In late July, fighting, particularly in the areas surrounding Juba, intensified -- some programs were suspended and landing at Juba airport became impossible. Last week the UN World Food Program, the primary supplier of food relief to the south, suspended -- unannounced -- its shipments to the area and evacuated all personnel. On Saturday, the SPLA used a surface-to-air missile to down a civilian airplane as it left Malakal airport. There were no survivors.

The rebels are now refusing to give aid agencies access to famine areas, because they say the food sent in helps government forces. They have warned civilians to leave four major southern towns -- Juba, Wau, Malakal, and Bentiu.

Aid officials say the number of southern Sudanese facing starvation is about 2 million. But this is only a guess. An influx of Ethiopian and Ugandan refugees as well as the movement of the Sudanese themselves makes estimations difficult.

The topography of southern Sudan is characterized by swamp, savanna, and tropical forests. Almost twice the size of Texas, it is one of the least developed regions in the world.

There are few roads in the region, and none are paved. The southern capital of Juba has the only airport with an asphalt runway. Southern Sudan depends on neighboring Kenya and Uganda for its imports which are trucked over land on rutted dirt tracks. But the route is seasonal, because roads become virtually impassable during the May-to-August rainy season.

Connections with the northern part of the country are even more fragile. The Nile River provides a lifeline with the Sudanese capital, Khartoum, but river barges are subject to rebel attacks. A railway from the north terminates at the provincial capital of Wau.

Since the downing of the Sudan Airways plane at Malakal, relief efforts have been halted. The International Committee of the Red Cross has had to abort an airlift operation that was launched Aug. 14 to fly 300 tons of grain from Entebbe, Uganda, to besieged Wau.

Red Cross officials had been negotiating with the SPLA for safe air passage of 1,000 more tons of grain at El Obeid in northern Sudan and 256 tons at Entebbe. This is now highly unlikely.

Six hundred tons of grain stocked at Wau by World Vision earlier in the year have almost run out. A 50-truck World Food Program convoy carrying 1,500 tons of grain is waiting at Nimule for a military convoy to escort it to Juba. In June, armed men ambushed a relief convoy heading for Juba, killing eight Kenyan drivers. And a Band Aid worker was killed when a military plane was shot down by the SPLA in May.

Meanwhile, time is running out for the Sudanese trapped by the conflict. Recent visitors to the SPLA-controlled refugee camp near the Kenyan border reported that 10 children were dying daily of hunger and malnutrition. The 17,000 people in the camp said they had fled there from marauding government troops.
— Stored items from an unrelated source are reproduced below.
Compound & Symmetry & System & Theory & Remark & Result \\
\hline
SiO$_2$-covered Si(110) & - & Si atom (bonded to 1 H at 1.52 Å, 1 O at 1.72 Å and 3 Si at 2.36 to 2.44 Å; bonded to the added H; 0.4 Å into the Si from the interface) at interstitial H (charge -1; 0.1 Å into the Si from the interface) in a stack & r2SCAN ΔSCF on HSE06 geometries & atoms' shifts narrowly missed their lab check; one small model of the interface; the frozen core made Si's shifts 12% too large in test molecules & core-level Si 2p binding-energy shift (relative to the same atom without the defect) -0.92 eV \\
SiO2 on the polar faces of 4H-SiC & - & Si atom (bonded to 1 O at 1.66 Å and 4 C at 1.87 to 2.01 Å; bonded to the added C; 0.3 Å into the 4H-SiC from the interface at the C face (000-1) of 4H-SiC) at interstitial C (charge -1; spin moment 1 μB; 2.2 Å into the 4H-SiC from the interface at the C face (000-1) of 4H-SiC) in a stack & PBEsol ΔSCF on HSE06 geometries & atoms' shifts narrowly missed their lab check; one small model of the interface; the mean of any spin-split line; the frozen core made Si's shifts 12% too large in test molecules & core-level Si 2p binding-energy shift (relative to the same atom without the defect) -0.16 eV \\
4H-SiC & - & vacant C site paired with H at an interstitial site, 4H polytype, charge -1, on the C site with 4 Si at 1.89 Å, atom: Si with 1 H at 1.64 Å and 3 C at 1.90 to 1.92 Å, 1.6 Å from the defect & HSE06 ΔSCF on r2SCAN geometries & such values missed their lab check; the frozen core may make Si's shifts 10 to 20% too large & core-level Si 2p binding-energy shift (relative to the same site in the perfect crystal) -1.49 eV; core-level Si 2p binding-energy shift (relative to the mean over Si's sites in the perfect crystal) -1.47 eV \\
Si & - & Sn on a lattice site paired with H at an interstitial site, charge -1, atom: Si with 1 H at 1.62 Å, 3 Si at 2.34 Å and 1 Sn at 2.70 Å, 1.6 Å from the defect & HSE06 ΔSCF on r2SCAN geometries & such values missed their lab check; one k-point can split like atoms by about 0.3 eV; the frozen core may make Si's shifts 10 to 20% too large; it gave Si-H's shift the wrong sign & core-level Si 2p binding-energy shift (relative to the perfect crystal) -0.52 eV \\
alpha-quartz SiO$_2$ & - & S-for-O substitution paired with a S-for-O substitution, charge 0, atom: Si with 3 O at 1.61 to 1.62 Å and 1 S at 2.09 Å, 2.1 Å from the defect & HSE06 ΔSCF on r2SCAN geometries & such values missed their lab check; the frozen core may make Si's shifts 10 to 20% too large & core-level Si 2p binding-energy shift (relative to the perfect crystal) -0.33 eV \\
HfSiO4 & I41/amd & Ge on Hf's site, charge 0, atom: Si with 4 O at 1.60 to 1.64 Å, 3.3 Å from the defect & HSE06 ΔSCF on r2SCAN geometries & such values missed their lab check; the frozen core may make Si's shifts 10 to 20% too large & core-level Si 2p binding-energy shift (relative to the perfect crystal) -0.52 eV \\
(001) silicon with HfO$_2$ over a nitrogen-containing SiO$_2$ interlayer & - & Si atom (bonded to 1 O at 1.72 Å and 2 Si at 2.44 Å; 0.0 Å from the defect's centre; at the Si/SiO2 interface at the channel's upper face) at a Si dangling bond (backed by two Si and one O) (charge -1; at the Si/SiO2 interface at the channel's upper face) in a stack & r2SCAN ΔSCF on HSE06 geometries & atoms' shifts narrowly missed their lab check; one small model of the interface; the frozen core made Si's shifts 12% too large in test molecules & core-level Si 2p binding-energy shift (relative to the same atom without the defect) -1.58 eV \\
beta-Si$_3$N$_4$ & - & vacant Si site paired with H at an interstitial site, charge -3, atom: Si with 4 N at 1.62 to 1.79 Å, 2.9 Å from the defect & r2SCAN ΔSCF & such values missed their lab check; the frozen core may make Si's shifts 10 to 20% too large & core-level Si 2p binding-energy shift (relative to the perfect crystal) -2.37 eV; initial-state part of the Si 2p shift (relative to the perfect crystal) -2.35 eV; final-state (screening) part of the Si 2p shift (relative to the perfect crystal) -0.02 eV \\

Calculated properties

With DFT (PBEsol), we obtain for NaLaHf2O6 (I-42m, tetragonal) (+2% uniaxial strain along [001]) a mean lateral strain ε_lat of -0.525 %.
With DFT (r2SCAN), we obtain for HgZnS2 (P63mc, hexagonal) (+2.25% uniaxial strain along [1-100]) a mean lateral strain ε_lat of -0.741 %.
Calculations on TiSn3S7Se (P3m1, trigonal) (-0.8% uniaxial strain along [1-100]) with PBE+D3(BJ) yield a mean lateral strain ε_lat of 0.219 %.
With DFT (PBEsol), we obtain for MgFeO3 (R-3) (-2% uniaxial strain along [0001]) a mean lateral strain ε_lat of 0.507 %.
Calculations on Si2GeSn (P-4m2, tetragonal) (-2% uniaxial strain along [001]) with DFT (r2SCAN) yield a mean lateral strain ε_lat of 0.590 %.
With DFT (PBEsol), we obtain for Ge5Si3 (P3m1, trigonal) (-1.2% uniaxial strain along [0001]) a mean lateral strain ε_lat of 0.191 %.
Calculations on Cd4SSeTe2 (P3m1, trigonal) (+2% uniaxial strain along [0001]) with DFT (PBEsol) yield a mean lateral strain ε_lat of -0.631 %.
Calculations on NbRu4MoC6 (P-6m2, hexagonal) (+3% uniaxial strain along [0001]) with DFT (PBEsol) yield a mean lateral strain ε_lat of -0.806 %.
Calculations on Mg2SSe (P-4m2, tetragonal) (-1.6% uniaxial strain along [001]) with DFT (PBEsol) yield a mean lateral strain ε_lat of 0.675 %.
With DFT (r2SCAN), we obtain for MgAl2CGe (P3m1, trigonal) (-1.2% uniaxial strain along [0001]) a mean lateral strain ε_lat of 0.226 %.
Calculations on Cu2InGaSe4 (I-42m, tetragonal) (+2.25% uniaxial strain along [001]) with DFT (PBE) yield a mean lateral strain ε_lat of -0.832 %.
Calculations on TiHfCN (R3m, rhombohedral) (+3.6% uniaxial strain along [0001]) with DFT (PBE) yield a mean lateral strain ε_lat of -0.710 %.
With DFT (PBEsol), we obtain for β-Ge3N4 (+0.5% uniaxial strain along [1-100]) a mean lateral strain ε_lat of -0.152 %.
With r2SCAN+D3(BJ), we obtain for Cd2ZnCl6 (P-3m1, trigonal) (+3% uniaxial strain along [11-20]) a mean lateral strain ε_lat of -0.994 %.
With DFT (PBE), we obtain for Ta2N (P-31m) (+1.2% uniaxial strain along [0001]) a mean lateral strain ε_lat of -0.393 %.
Calculations on La2NiZnO6 (R-3, rhombohedral) (-1.5% uniaxial strain along [0001]) with DFT (PBEsol) yield a mean lateral strain ε_lat of 0.486 %.
Calculations on In5Bi3 (I4/mcm, tetragonal) (+0.75% uniaxial strain along [110]) with DFT (PBE) yield a mean lateral strain ε_lat of -0.305 %.
With DFT (PBE), we obtain for BaHgO2 (R-3m) (+1.6% uniaxial strain along [1-100]) a mean lateral strain ε_lat of -0.415 %.
Calculations on Rh5B4 (P63/mmc, hexagonal) (-1.5% uniaxial strain along [11-20]) with DFT (r2SCAN) yield a mean lateral strain ε_lat of 0.633 %.
Calculations on PdAuSn2 (P-3m1) (+1.5% uniaxial strain along [0001]) with DFT (PBE) yield a mean lateral strain ε_lat of -0.496 %.
Calculations on NbMo7N8 (P3m1, trigonal) (-3% uniaxial strain along [0001]) with DFT (PBE) yield a mean lateral strain ε_lat of 1.064 %.
Calculations on Ti2ZrSnO8 (I-4, tetragonal) (-1.2% uniaxial strain along [001]) with DFT (PBEsol) yield a mean lateral strain ε_lat of 0.247 %.
Calculations on WMoTe4 (P-3m1) (+2% uniaxial strain along [0001]) with rev-vdW-DF2 yield a mean lateral strain ε_lat of -0.126 %.
Calculations on Li2HCl (R-3m) (+3% uniaxial strain along [1-100]) with DFT (PBEsol) yield a mean lateral strain ε_lat of -0.762 %.
With rev-vdW-DF2, we obtain for ScGe2SbTe5 (P3m1, trigonal) (+0.5% uniaxial strain along [11-20]) a mean lateral strain ε_lat of -0.140 %.
Calculations on WFeCu2Sb2 (P4mm, tetragonal) (+1.5% uniaxial strain along [110]) with DFT (PBEsol) yield a mean lateral strain ε_lat of -0.350 %.
Calculations on Fe6SnGe2Si3 (P3m1) (+1.2% uniaxial strain along [0001]) with DFT (PBEsol) yield a mean lateral strain ε_lat of -0.282 %.
Calculations on BaSrZr2O6 (P4/mmm, tetragonal) (+0.8% uniaxial strain along [001]) with DFT (r2SCAN) yield a mean lateral strain ε_lat of -0.156 %.
With DFT (PBE), we obtain for Nb3V3As2 (R32, rhombohedral) (+0.8% uniaxial strain along [11-20]) a mean lateral strain ε_lat of -0.238 %.
With DFT (PBEsol), we obtain for IrAl2 (P4/mmm, tetragonal) (+1% uniaxial strain along [110]) a mean lateral strain ε_lat of -0.354 %.
Calculations on Cu2InScO4 (P-31m, trigonal) (+1.5% uniaxial strain along [0001]) with DFT (PBE) yield a mean lateral strain ε_lat of -0.587 %.
With DFT (PBE), we obtain for WZ InP (+1.5% uniaxial strain along [0001]) a mean lateral strain ε_lat of -0.302 %.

An estimated 120,000 southern Sudanese have fled to Ethiopia. The refugees are predominantly men of fighting age. Many have fled to escape persecution from both the Army and the rebels. They have been harassed by the military for alleged collaboration with the rebels. The SPLA rounds up male villagers at gunpoint and forces them into guerrilla service. Many also say their villages have been burned, their wives raped, and their cattle stolen by large bands of armed men.
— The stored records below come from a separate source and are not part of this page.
We ran PET-MAD-S 1.6 (machine-learned potential) on Ta₂WMo₂ intermetallic in No. 12 (under biaxial strain of +1.5% in the (001) plane) and found that its total energy per atom referenced to zero strain is 6.786 meV atom⁻¹ and its ⟨σ∥⟩ (tension positive) is 4.386 GPa.
We ran GGA-PBEsol on hafnium zirconium silicide (HfZr₃Si₄) in No. 47 and found that its DOS within ~0.2 eV of EF is 0.453 states/eV per atom.
We ran GGA-PBEsol on a 2D form of Sb₂SeTe₂ (biaxially strained in plane by +2.4%) and found that its total energy per atom referenced to zero strain is 8.352 meV atom⁻¹ and its mean in-plane 2D stress (positive = tensile) is 1.821 N/m.
We ran GW (G0W0@PBE) on wurtzite AlN in P63mc and found that its calculated energy band gap is 5.78 eV. Measurements on it find a band gap of 6.2 eV (adamantine, 300 K).
We ran MACE-MPA-0 (machine-learned potential) on tin strontium hafnium oxide (SnSrHf₂O₆) in No. 25 and found that its B0 is 138 GPa.
When sodium silicide (NaSi) in No. 15 (under biaxial strain of +2.4% in the (001) plane) is calculated with HSE06@PBE, the calculated energy band gap is 1.67 eV.
We ran rev-vdW-DF2 on molybdenum rhenium tin sulfide (MoReSn₂S₈) in No. 25 and found that its volume per atom is 20.7 A^3/atom.
We ran r2SCAN+D3(BJ) on ZnGa2S4 in I-42m and found that its volume per atom is 20.3 A^3/atom.
When barium lead titanium oxide (BaPbTi₂O₆) in No. 99 is calculated with HSE03, the calculated energy band gap is 2.92 eV.
We ran GGA-PBE on PbSnSeTe in No. 123 (under biaxial strain of +3.6% in the (001) plane) and found that its volume per atom is 33.8 A^3/atom.
We ran LDA on zirconium sulfide (ZrS₂) in No. 225 (remark: doubtful: it includes the strain energy of another functional's geometry) and found that its total energy with respect to the P42/nmc structure is 52.86 meV atom⁻¹.
We ran PBE+D3 on Zn₂SnGeO₆ in No. 146 and found that its electron band mass is 0.19 m₀.
When strontium ruthenium niobium oxide (Sr₂RuNbO₆) in No. 87 (under biaxial strain of -1.6% in the (001) plane) is calculated with GGA-PBEsol, the net spin moment is 0.10 μ_B/atom.
When PbS₂O₅ in No. 14 (fixed PbSe₂O₅ cell) is calculated with GGA-PBEsol, the electron band mass is 2.27 m₀.
When tantalum niobium carbide (Ta₄Nb₃C₇) in No. 166 (under biaxial strain of -1.5% in the (0001) plane) is calculated with GGA-PBEsol, the DOS within ~0.4 eV of EF is 0.329 states/eV per atom, the total energy per atom referenced to zero strain is 10.26 meV atom⁻¹ and the ⟨σ∥⟩ (tension positive) is -9.885 GPa.
We ran r²SCAN on Zr4HfO10 in R-3m and found that its electron band mass is 0.91 m₀.
We ran PW91 on a 2D form of BiSbSe₂Te and found that its VBM depth below vacuum is 5.64 eV.
We ran GGA-PBEsol on antiperovskite Sr₃PbO in No. 221 and found that its calculated density is 6.006 g/cm3, its mean nearest-neighbour distance is 2.773 Å, its a-axis lattice constant is 5.122 Å and its average distance from the Sr site to its 2 nearest neighbors is 2.561 Å. Experimentally, it has a = 5.15 Å (antiperovskite).
When rutile SnO₂ in No. 136 (uniaxial strain ∥ [001]: +3%) is calculated with GGA-PBE, the frequency of the lowest Γ-point optical mode (negative values denote imaginary frequencies) is 113.0 cm⁻¹.
We ran GGA-PBE on Yb₂SO in No. 123 (under biaxial strain of -2% in the (001) plane) (remark: 4f levels left out) and found that its total energy per atom referenced to zero strain is 10.07 meV atom⁻¹ and its ⟨σ∥⟩ (tension positive) is -4.709 GPa.
We ran AM05 on TaNi₂ intermetallic in No. 139 and found that its DOS within ~0.2 eV of EF is 0.448 states/eV per atom and its mean carrier speed at the Fermi energy is 4.014 10⁵ m/s.
When TiNbRu2 in Fm-3m is calculated with GGA-PBEsol (remark: without LO-TO splitting), the highest phonon wavenumber at q = 0 (without LO–TO splitting) is 218 cm⁻¹.
We ran GGA-PBE on Fe₂SSe in No. 11 (uniaxial strain ∥ [100]: -1%) and found that its longest Fe bond length in the first coordination shell is 2.768 Å and its mean ε_trans is 0.396 %.
We ran r²SCAN on Pd3PtGe2Si2 in Pm (+1% uniaxial strain along [100], other dimensions held) and found that its calculated energy band gap is 0.00 eV.
We ran MACE-MPA-0+D3(BJ) (machine-learned potential) on ZrGeSi₂O₈ in No. 5 (50% unlike-species pairs, C2 ordering) and found that its volume per atom is 14.8 A^3/atom.
We ran PET-OMAD-S (machine-learned potential) on body-centered tetragonal ZnO and found that its frequency of the lowest Γ-point optical mode (negative values denote imaginary frequencies) is 50.23 cm⁻¹.
When Sc₃SiVO₉ in No. 173 is calculated with r²SCAN, the net spin moment is 0.00 μ_B/atom.
When IrNi3Cu2Al4 in P3m1 is calculated with AM05, the DOS within ~0.2 eV of EF is 0.511 states/eV per atom.
When GaAlPSb in No. 160 (under biaxial strain of +3% in the (101̄0) plane) is calculated with PET-OMat-S (machine-learned potential), the frequency of the lowest Γ-point optical mode (negative values denote imaginary frequencies) is 72.94 cm⁻¹.
When ScAlO3 in C2/m (+1.5% biaxial strain in the (001) plane) is calculated with rigid-ion Morse (force field), the total energy per atom referenced to zero strain is 5.118 meV atom⁻¹ and the ⟨σ∥⟩ (tension positive) is 5.087 GPa.
When wurtzite GaSb in No. 186 is calculated with LDA, the B0 is 53 GPa. Experimentally, GaSb (4-coordinated, F-43m) has a bulk modulus of 56.1 GPa.
We ran HSE on a 2D form of HfSSe and found that its calculated direct band gap is 1.455 eV.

Diplomats based in Khartoum have said that it is difficult to estimate the magnitude of the impending tragedy. The food shortages in the countryside cannot be quantified. But some relief agency statistics indicate that, added to the local populations, there are an estimated 50,000 refugees at Malakal, 170,000 at Wau, and 15,000 at Juba. In all three cities, food supplies are depleted.

Relief agency officials say that chances of averting mass starvation are slim as long as the war continues.

A meeting between the SPLA leader, Col. John Garang, and Sudanese Prime Minister Sadiq al-Mahdi earlier this month ended with no signs that the conflict will be resolved.

The writer was recently in Ethiopia examining the famine and its effects on the region.